The summery colours of Purslane, also known as Portulaca, are a feast for the eye and immediately evoke a tropical mood. In bud it’s a modest green presence with thick green leaves. Once the buds show their first colour, you won’t know what’s hit you: red, orange, pink, yellow, white and lilac, and sometimes all mixed up together, with single and double flowers. The summer bloomer is a close relative of the upright species which is eaten as a slightly sour salty vegetable.
Fantastic in a low dish
You often see purslane in hanging baskets, but it looks equally good in a low dish or container. Planted in the soil it provides groundcover that’s very suitable for border edges and in rockeries. This low-growing, richly flowering sun worshipper is easy to live with. Like a succulent, the fleshy thick leaves mean that it can cope well with drier periods. The plant grows to about 20cm tall, and continues flowering until the first night frost.

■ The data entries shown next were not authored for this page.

We ran PET-OMAD-S (machine-learned potential) on tetragonal ordered MgZr0.5Ti0.5 (P4mm) and found that its mean atomic volume is 20.7 Å³/atom.

We ran MACE-MPA-0 (machine-learned potential) on orthorhombic V5Fe (Cmmm) and found that its mean atomic volume is 12.9 Å³/atom.

When monoclinic Sr4CdHgAs4 (Cm) is calculated with SG4, the mean atomic volume is 28.0 Å³/atom.

We ran DFT-LDA on chalcopyrite copper aluminum disulfide (I-42d) and found that its mean atomic volume is 17.6 Å³/atom. In experiments on it, the volume is 18.57 Å³/atom (diffraction).

We ran PET-MAD-S 1.6 (machine-learned potential) on cubic IrPd7 (Fm-3m) and found that its mean atomic volume is 14.7 Å³/atom.

When orthorhombic RbMgAuTe2 (Cmme) is calculated with r2SCAN meta-GGA, the mean atomic volume is 34.6 Å³/atom.

We ran r2SCAN+rVV10 on Ni2TaPO7 (Cm) (remark: not the ground state) and found that its mean atomic volume is 11.7 Å³/atom.

When hexagonal beryllium selenide (P63/mmc) is calculated with rev-vdW-DF2, the mean atomic volume is 14.8 Å³/atom.

We ran r2SCAN meta-GGA on rhombohedral NiPtF6 (R-3) (under biaxial strain of -1.5% in the (10-10) plane) and found that its mean atomic volume is 11.7 Å³/atom. Experimentally, unstrained NiPtF6 (R-3) has a volume of 12.00 Å³/atom (diffraction).

When cubic VZn3 (Pm-3m) is calculated with PET-OMAD-S (machine-learned potential), the mean atomic volume is 13.3 Å³/atom. Experiment gives VZn3 (Pm-3m) a volume of 14.24 Å³/atom (diffraction).

When rhombohedral YPt2Al (R-3m) is calculated with optB88-vdW, the mean atomic volume is 19.2 Å³/atom.

We ran r2SCAN meta-GGA on monoclinic Ta2Nb2CN (Pm) and found that its mean atomic volume is 13.7 Å³/atom.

DFT results

D024 ZrPd3 (No. 194) by HSE06 => volume per atom 16 Å^3/atom [lab value: volume 15.74 Å³/atom (diffraction)]
YBCO (Ba2YCu3O7) by MS2 (remark: in its own antiferromagnetic order) => magnetic moment per atom 0.0 μB/atom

Computed values

Compound  Space group  System  Theory  Remark  Formation energy [eV]
intermetallic MoNiCu  P-6m2  neutral Mo antisite on the Ni site, 36-atom cell, from the pure elements  PBEsol  doubtful  1.89
intermetallic W₃Ru₃Pt₂  Pmmm  neutral Pt monovacancy, 32-atom cell, from the pure elements  HSE06  doubtful: it includes the strain energy of another functional's geometry  4.59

Calculated properties

formula & symmetry & case & theory & result \\
\hline
rhombohedral V$_{2}$MoSi$_{5}$C$_{8}$ & No. 160 & - & r²SCAN & average volume per atom 11.0 Å3/atom \\
orthorhombic LaBiIn$_{2}$O$_{6}$ & No. 31 & biaxial ε$_{∥}$ = +1%, (010) plane & PBEsol & maximum first-shell bond length around oxygen 2.546 Å; strain component in the direction normal to (010) -1.016 % \\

Calculated properties

Calculations on U2Re2C3 (space group C2/m) (spin-unpolarized) with r²SCAN yield a formation energy from the elements of -0.2 eV/atom.

Calculations on CuCo4O5 (space group P-1) with r²SCAN+U+rVV10 yield a formation energy from the elements of -1.1 eV/atom.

Computed values

HSE06 gives tetragonal SiS2 [I-42d] (+1.2% shear strain between [110] and [001]) a theoretical minimum direct band gap of 4.409 eV, a strain energy of 0.329 meV atom⁻¹ and a shearing stress (τ) of 0.389 GPa.
mBEEF predicts that C10H8BrNO2S [P-1] has a theoretical minimum direct band gap of 4.040 eV.
WC predicts that HgMg₅Se₄Te₂ [P3m1] has a theoretical minimum direct band gap of 0.809 eV.
PBE0@PBE predicts that bismuth bromide (BiBr₃) [P2₁/c] (ε_[010] = +1%, uniaxial) has a theoretical minimum direct band gap of 4.114 eV.
sX-LDA gives Br₃F [Cmc2₁] (at 4 gigapascals) a theoretical minimum direct band gap of 2.497 eV.
HSE06+D3(BJ) gives C10H18Br2N4S2Sn [P-1] a theoretical minimum direct band gap of 4.579 eV.
HSE06 predicts that MgPbHg2Te4 [I-42m] has a theoretical minimum direct band gap of 1.587 eV and a reciprocal of the direction-averaged inverse hole effective mass of 0.546 m₀.
Measurements on unstrained AgCd2GaS4 (Pmn21) find a band gap of 2.15 eV (300 K). HSE06 predicts that wurtz-stannite AgCd₂GaS₄ (ε_[001] = -2.4%, uniaxial) has a theoretical minimum direct band gap of 2.322 eV.
evGW@r²SCAN gives ScTiO₃ [Pmn2₁] a theoretical minimum direct band gap of 0.912 eV.
r²SCAN-L predicts that InGaB₂As₄ [Cm] has a theoretical minimum direct band gap of 0.322 eV.
PBEsol+D3 predicts that C₁₂H₁₄N₄O₆Hg [P-1] has a theoretical minimum direct band gap of 2.217 eV.
MS-B86bl gives Zn₆Hg₂S₆TeSe [Imm2] a theoretical minimum direct band gap of 0.881 eV.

First-principles data

formula; symmetry; functional; V/N [Å^3/atom]
GaAl3NPAs2; Cm; PET-MAD-S 1.6 (machine-learned potential); 18.5
Zn3Cu2Ni; P4/mmm; r2SCAN; 12.2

Calculated properties

## low-density amorphous InGaZnO₄ (5.24 g/cm³), O atom (bonded to 2 In and 1 Ga; 2.93 Å from the defect) at interstitial H (charge -1; as H on metal; nearest metals Zn at 1.7 Å, Zn at 1.8 Å, Zn at 3.5 Å, Ga at 3.6 Å and In at 3.7 Å)
HSE06 on r2SCAN geometries results
remark: such values missed their lab check; a learned potential made the glass; usually not the lowest form at this charge; includes a lasting rearrangement of the glass
electric quadrupole coupling constant C_Q of the O-17 nucleus: 4.99 MHz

Computed values

## Ti4NbN5 (C2/m, No. 12), uniaxial strain ε = -1% along [100]
PET-OMAD-S (machine-learned potential) results
volume per atom: 9.5 Å³/atom

## GeSi2 (P3m1, No. 156), uniaxial strain ε = -3% along [0001]
DFT-PBEsol results
mean transverse normal strain: 0.571 %

## Ti2Ni2Cu2Al9 (P3m1, No. 156), +2.25% shear, axes [0001] and [11-20]
EAM (force field) results
strain energy: 0.244 meV/atom
tangential stress: 0.211 GPa

## MoTi2N3 (P-3m1), on the lattice of HfTi2N3
DFT (LDA) results
density of electronic states g(E) within roughly 0.2 eV on either side of the Fermi level: 0.597 states/eV per atom

## LiMnSeTe (Cm, No. 8), uniaxial strain ε = -3% along [100]
DFT-PBEsol results
cell length a: 7.531 Å
b lattice parameter: 3.334 Å
c-axis lattice parameter: 8.168 Å
density ρ: 4.665 g/cc
mean nearest-neighbour (NN) spacing: 2.500 Å
shortest center-to-vertex distance in the Se coordination polyhedron: 2.430 Å

## WS2, sheet
DFT-PBE results
remark: doubtful: it includes the strain energy of another functional's geometry
E_form: -0.66 eV atom⁻¹

## TiTa3Co8 (P3m1, No. 156)
MACE-MPA-0 (machine-learned potential) results
remark: without LO-TO splitting
highest phonon wavenumber at q = 0 (without LO–TO splitting): 327 1/cm

## ZrCl4 (P2/c, No. 13), uniaxial strain ε = -2.4% along [100]
PBE+D3(BJ) results
lowest zone-center optical phonon frequency (negative if imaginary): 49.57 1/cm
one-third of the trace of the high-frequency dielectric tensor: 3.401
zero-frequency electronic refractive index (directional average): 1.844

## SiGe (Pmna, No. 53), +1.5% shear, axes [100] and [010]
DFT-PBEsol results
calculated E_g (direct): 0.474 eV

## SnSi3C2Ge2 (P3m1, No. 156)
DFT-PBEsol results
density of electronic states g(E) within roughly 0.2 eV on either side of the Fermi level: 0.133 states/eV per atom

## VCuI2F (C2/m, No. 12), P = 6 GPa
HSE03 results
remark: doubtful: differences from other cells or methods may come from unequal k-meshes, smearings or other settings
maximum local spin moment: 2.020 μB

## In4AsP3 (Cc)
PET-OMAD-S (machine-learned potential) results
volume per atom: 26.1 Å³/atom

First-principles data

| formula | symmetry | case | functional | remark | surface energy γ [J/m²] |
|---|---|---|---|---|---|
| (0 0 1)-oriented CoMnSi4 surface | Cmce, #64 | no spin | r²SCAN | may be polar | 2.20 |
| (1 0 2)-oriented ordered Na0.5Li0.5Ca2SbO surface | P4/mmm, #123 | - | r²SCAN+rVV10 | - | 1.05 |
| (2 0 1)-oriented Be5CdSe6 surface | P-4m2, #115 | - | r²SCAN | may be polar | 0.52 |
| (0 1 1)-oriented Ag8Ba surface | Imm2, #44 | - | GGA-PBEsol | - | 0.81 |
| Y3ZrO6 | R-3 | (10-11) surface | r²SCAN | may be polar | 1.16 |
| (1 0 0)-oriented GaSbS4 surface | I-4, #82 | - | r²SCAN+rVV10 | - | 0.44 |
| (2 1 0)-oriented ordered W0.75Mo0.25 surface | Pm-3n, #223 | - | r²SCAN | - | 3.54 |
| (11-20)-oriented Hf6Al6Ga6ScLa6Ca6SbO48 surface | R-3, #148 | - | r²SCAN | - | 1.52 |
| YTiWO5N | Pna21 | (210) surface | r²SCAN | - | 1.33 |
| (11-20)-oriented Tl4Te3O9 surface | P3_1, #144 | - | r²SCAN | perhaps lowered by a distortion | 0.32 |
| MgBeMn2Al4Mo3O16 | P3m1 | (01-11) surface | r²SCAN | may be polar | 1.58 |
| (2 2 1)-oriented ordered Ti2NbGa0.5Al0.5H surface | C2, #5 | - | r²SCAN | - | 1.97 |
| (10-11)-oriented ordered K0.5Na0.5O surface | P6_3/mmc, #194 | another cut | r²SCAN | may be polar | 0.64 |
| (1 1 -1)-oriented Zn2CdK2GeTe6 surface | C2/c, #15 | - | r²SCAN | - | 0.25 |
| (1 2 -1)-oriented KSb3S5 surface | P2_1/c, #14 | - | r²SCAN+rVV10 | - | 0.30 |
| (1 0 0)-oriented RbGeF3 surface | Pna2_1, #33 | - | r²SCAN | - | 0.19 |
| Li3TaO4 | C2/m | (110) surface | GGA-PBEsol | may be polar | 1.39 |
| (3 3 1)-oriented Ni2LiSi surface | Fm-3m, #225 | no spin | r²SCAN | - | 1.51 |
| (22-41)-oriented MoTa2N3 surface | P-62m, #189 | - | r²SCAN | - | 2.51 |
| (0 0 1)-oriented Zr5Si4O2S4 surface | I4mm, #107 | - | r²SCAN | - | 0.40 |
| (1 1 0)-oriented ordered Cs2Si2Te1.5Se3.5 surface | Cc, #9 | - | r²SCAN+rVV10 | - | 0.21 |
| (0 0 1)-oriented FeMn3 surface | Pmmm, #47 | - | r²SCAN | - | 1.74 |
| (1 0 0)-oriented kesterite SnZnAg2Te4 surface | - | - | r²SCAN | - | 0.41 |
| Sr2C3 | I-43d | (310) surface | r²SCAN | - | 0.65 |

formula; space group; method; density of states at the Fermi energy [states/eV per atom]
La3PTe2; I4/mmm; r²SCAN; 0.361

- Zr5TaC2N4 (P-6m2): PET-OMAD-S (machine-learned potential) (remark: without LO-TO splitting) ω_max(Γ) 675 cm-1
- GaAl₄N₂P₃ (I4̄m2), under biaxial strain of -3.6% in the (001) plane: GGA-PBEsol (remark: without LO-TO splitting) ω_max(Γ) 593 cm-1
- Ti₂YS (R3m), in the Ti₂InS lattice: SevenNet-l3i5 (machine-learned potential) (remark: without LO-TO splitting) ω_max(Γ) 415 cm-1
- CrPd3 (Pm-3m), on the lattice of CrRh3: GGA-PBEsol (remark: without LO-TO splitting) ω_max(Γ) 271 cm-1
- RbClF (I4/mmm): GGA-PBEsol (remark: without LO-TO splitting) ω_max(Γ) 424 cm-1
- Ni2In-type BaF₂: GGA-PBEsol (remark: without LO-TO splitting) ω_max(Γ) 322 cm-1 [experiment: BaF2 (fluorite, Fm-3m): highest zone-centre phonon = 240.9 cm⁻¹ (single crystal, 300 K, Raman spectroscopy)]
- SrPbS₂ (R3̄m): PET-OMat-S (machine-learned potential) (remark: without LO-TO splitting) ω_max(Γ) 233 cm-1
- CdGeTeO6 (P312): r2SCAN meta-GGA (remark: without LO-TO splitting) ω_max(Γ) 716 cm-1
- In₂BBi₃ (Cm): PET-OMAD-S (machine-learned potential) (remark: without LO-TO splitting) ω_max(Γ) 490 cm-1
- 3R graphite (C), [11̄00], [112̄0] shear strain component = +1.12%: DFT-LDA (remark: without LO-TO splitting) ω_max(Γ) 1596 cm-1 [experiment: unstrained C (diamond, Fd-3m): highest zone-centre phonon = 1332.3 cm⁻¹ (Raman)]
- K₂MgHfTe₄ (I4̄2m): r2SCAN meta-GGA (remark: without LO-TO splitting) ω_max(Γ) 256 cm-1
- CaCd₅ (P6/mmm): GGA-PBEsol (remark: without LO-TO splitting) ω_max(Γ) 181 cm-1
- RbTlCuAuI₄ (C2), ε_[100] = +0.5%, uniaxial: r2SCAN meta-GGA (remark: without LO-TO splitting) ω_max(Γ) 242 cm-1
- CdHg₂ZnS₄ (P3m1): r2SCAN meta-GGA (remark: without LO-TO splitting) ω_max(Γ) 319 cm-1
- RbZnAuS₂ (Cmme): HSE06 hybrid DFT (remark: without LO-TO splitting) ω_max(Γ) 336 cm-1
- K₂Li₂SeTe (P4mm): PET-MAD-S 1.6 (machine-learned potential) (remark: without LO-TO splitting) ω_max(Γ) 347 cm-1
- CuAuSn (I4/mmm): DFT-LDA (remark: without LO-TO splitting) ω_max(Γ) 209 cm-1
- SrPdAlSi₂ (I4̄m2): GGA-PBEsol (remark: without LO-TO splitting) ω_max(Γ) 393 cm-1
- Na₂CdI₄ (Cmmm): GGA-PBEsol (remark: without LO-TO splitting) ω_max(Γ) 169 cm-1
- Ti₃Zn₂Sn (P4/mmm), in the Ti₃Zn₂Ga lattice: HSEsol (remark: without LO-TO splitting) ω_max(Γ) 276 cm-1
- ZrGe₂CuN (P4/mmm): r2SCAN meta-GGA (remark: without LO-TO splitting) ω_max(Γ) 578 cm-1
- PdAl (P2₁3), under biaxial strain of -1% in the (001) plane: PET-MAD-S 1.6 (machine-learned potential) (remark: without LO-TO splitting) ω_max(Γ) 334 cm-1
- Gd₂Ni₂Si₅Ge (Amm2): r2SCAN meta-GGA (remark: without LO-TO splitting) ω_max(Γ) 411 cm-1
- Zn₂GeSiP₄ (I4̄2m): PET-OMat-S (machine-learned potential) (remark: without LO-TO splitting) ω_max(Γ) 462 cm-1
- GaAl₃Sb₄ (R3m): GGA-PBEsol (remark: without LO-TO splitting) ω_max(Γ) 324 cm-1
- rocksalt PbSe, under biaxial strain of -1% in the (110) plane: rVV10 (remark: without LO-TO splitting) ω_max(Γ) 55 cm-1 [experiment: unstrained PbSe (rock-salt, Fm-3m): zone-centre TO phonon = 5.5 meV, or 44.4 cm⁻¹]
- Mg3TaN3 (Cmcm), -1% biaxial strain in the (100) plane: MACE-MPA-0 (machine-learned potential) (remark: without LO-TO splitting) ω_max(Γ) 788 cm-1
- LiCaBN2 (I-4m2): PET-OMAD-S (machine-learned potential) (remark: without LO-TO splitting) ω_max(Γ) 1662 cm-1
- NaFeS₃ (R3̄), under biaxial strain of +2% in the (0001) plane: PET-MAD-S 1.6 (machine-learned potential) (remark: doubtful: it relaxed to a cell whose proportions differ from the given one's by over 8%; without LO-TO splitting) ω_max(Γ) 383 cm-1
- SrHfAu₂ (P4/mmm), in the SrHfPd₂ lattice: HSE06 hybrid DFT (remark: without LO-TO splitting) ω_max(Γ) 148 cm-1
- WPtCd (P4/nmm): r2SCAN meta-GGA (remark: without LO-TO splitting) ω_max(Γ) 216 cm-1
- Na₂CaGeCl₆ (R3), -2.25% (0001) biaxial strain, out-of-plane dimension fixed: GGA-PBEsol (remark: without LO-TO splitting) ω_max(Γ) 251 cm-1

First-principles data

PO2 in Fdd2, #43 was studied in HSE, where its computed smallest direct gap equals 4.75 eV, its density equals 2.16 g/cc and its formation energy ΔEcp relative to the most competing phases equals 81 meV/atom. Experimentally, PO2 (phase not stated) has a density of 2.54 g/cm³ (single crystal, 296 K).
Cd4Al6O12S in I-43m was studied in r²SCAN, where its magnetic moment equals 0.00 μ_B/atom.
Within r²SCAN, TaVH3 in P4/nmm is found to have a volume of 7.8 Å³ per atom.
Within r2SCAN+rVV10, BiB3S6 in P2_1/c, #14 (remark: without LO-TO splitting) is found to have a highest optical phonon frequency at Γ of 985 cm⁻¹.
CaH2F4 in Fddd, #70 was studied in r²SCAN, where its density equals 2.66 g/cc and its formation energy ΔEcp relative to the most competing phases equals -38 meV/atom. Experiment gives CaH2F4 (phase not stated) a density of 2.613 g/cm³.
RbF in Pm-3m was studied in r2SCAN+rVV10, where its volume equals 18.7 Å³ per atom. Experiment gives RbF (Fm-3m) a volume of 22.43 Å³/atom (diffraction).
BiPbLa6 in Fm-3m, #225 was studied in r²SCAN, where its density equals 7.92 g/cc, its formation energy ΔEcp relative to the most competing phases equals 45 meV/atom and its DOS at the Fermi level equals 1.31 per eV per atom.
NbSr2O4 in P4/mmm, #123 (wavelength: 633, thickness: 10) was studied in r2SCAN+rVV10, where its variation of reflectance R with polarisation at 633 nm equals 69 points.
HfMoSe4 in Pm was studied in r2SCAN+rVV10, where its volume equals 22.4 Å³ per atom.
SnSiP in P-3m1, #164 was studied in r²SCAN, where its RMS Fermi velocity vF,rms equals 7.45 10⁵ m/s and its r2SCAN plasma frequency spread Δωp (max − min) equals 4.43 eV.
LiPd3H4 in Pm-3m was studied in GGA-PBEsol, where its density equals 8.50 g/cc and its DOS at the Fermi level equals 0.28 per eV per atom.
Within r²SCAN, Hf2SrS4 in P2/m, #10 is found to have a computed band gap of 0.00 eV.
Within r2SCAN, for one domain at 0 K, NbVO5 in P4 is found to have a magnitude of d33 along [001] of 22.9 pC/N.
Al2CaTe4 in I422, #97 was studied in r2SCAN+rVV10, where its magnetic moment equals 0.00 μ_B/atom.
Sn3Tl4O8 in P-3m1, #164 (carriers: holes) was studied in HSE, where its minimum vertical separation between the two highest valence bands near the VBM (HSE06) equals 0.76 eV.
Within TASK, HgS2C2N2 in C2/m, #12 is found to have a computed offset of the lowest direct gap above the band gap from the TASK meta-GGA of 0.14 eV.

Swinging citizen of the world
Purslane grows throughout the subtropics, from North Africa via the Middle East and India to Malaysia. In Iran archaeological excavations have found remains from which it’s been concluded that it was used as a herb there for some 3000 years. Purslane reached Europe in around 1700 thanks to travellers and traders.
This garden bloomer is not suitable for human consumption, unlike the vegetable version.
Writer Pliny the Elder, a Roman scientist who lived in the first century A.D., recommended carrying a sprig of purslane as an amulet against demons.
It’s also attributed with a protective effect in wicca (witchcraft): a sprig on your bed is said to prevent nightmares.
Portulaca derives from the Latin word 'portula', which freely translates as ‘small gate’: the top of the seed capsule opens like a gate.